Starsailor is the sixth studio album by Tim Buckley, released on Herb Cohen's Straight Records label in November 1970. Starsailor marks Buckley's full embrace of avant-garde and jazz-rock styles into his music. Although it alienated elements of his fanbase upon release,[1] it also contains his best known song, "Song to the Siren", which was written much earlier than the rest of the material. Bunk Gardner, a former member of the Mothers of Invention, joined Buckley's backing band to record the album. Also, Buckley began working again with lyricist Larry Beckett, after a three-album hiatus.
Leontyne Price attended a concert in New York City during the supporting tour and told Buckley, "Boy, I wish they were writing things like that for us opera singers," to which Buckley responded, "Well, do what I did; get your own band."
"Starsailor" is a literal English rendering of the Greek-derived word "astronaut."
While the revival of "Song to the Siren" renewed interest in Buckley amongst independent artists in the 1980s, the success of his estranged son, Jeff Buckley, in the 1990s, inspired indie rock artists to look at the career of his father.[2] The British band Starsailor took their name from this album.
The album had a brief reissue on CD by the Enigma Retro label, but like the other Tim Buckley release on the Straight Records label (1969's Blue Afternoon), it drifted out of print due to legal battles over who owned the rights to the music. This stems back to a 1976 separation and lawsuit between Herb Cohen and Frank Zappa, the co-owners of Straight Records.[3] As a result, many of the albums released on Straight (including Captain Beefheart's Lick My Decals Off, Baby) are very difficult to find on CD. In 2006, the album was released on the iTunes Music Store, making it available to the general public once more. In 2007, 4 Men With Beards reissued the album on vinyl, as well as the rest of Tim Buckley's nine-album catalogue. However, CD copies of this and Blue Afternoon remained out of print and difficult to find on the market until the release in 2017 of The Complete Album Collection box set.

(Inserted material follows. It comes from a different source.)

Relaxed structures: ZrRhPdCu

In ZrRhPdCu, every Zr atom was replaced by Sc, Ti or Hf. Each began in the structure of ZrRhPdCu, and the atoms and the lattice relaxed within its symmetry.

ZrRhPdCu (Pmmm), relaxed in vdW-DF3-opt1 (Quantum ESPRESSO):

Starsailor was featured at #50 in Pitchfork's 2004 list of The 100 Best Albums of the 1970s.[6] Reviewer Dominique Leone said of the album, "Starsailor is a masterpiece in every sense. It captured its maker at his freest and most willing to throw caution and sales to the wind, while simultaneously at his most creative and most capable of pulling off songs and moods that, from practically anyone else, would sound cartoonish, clumsy and confused."[6]
In addition, Starsailor was selected as the 47th best rock record of all time in the 1987 book The Top 100 Rock 'n' Roll Albums of All Time.[7]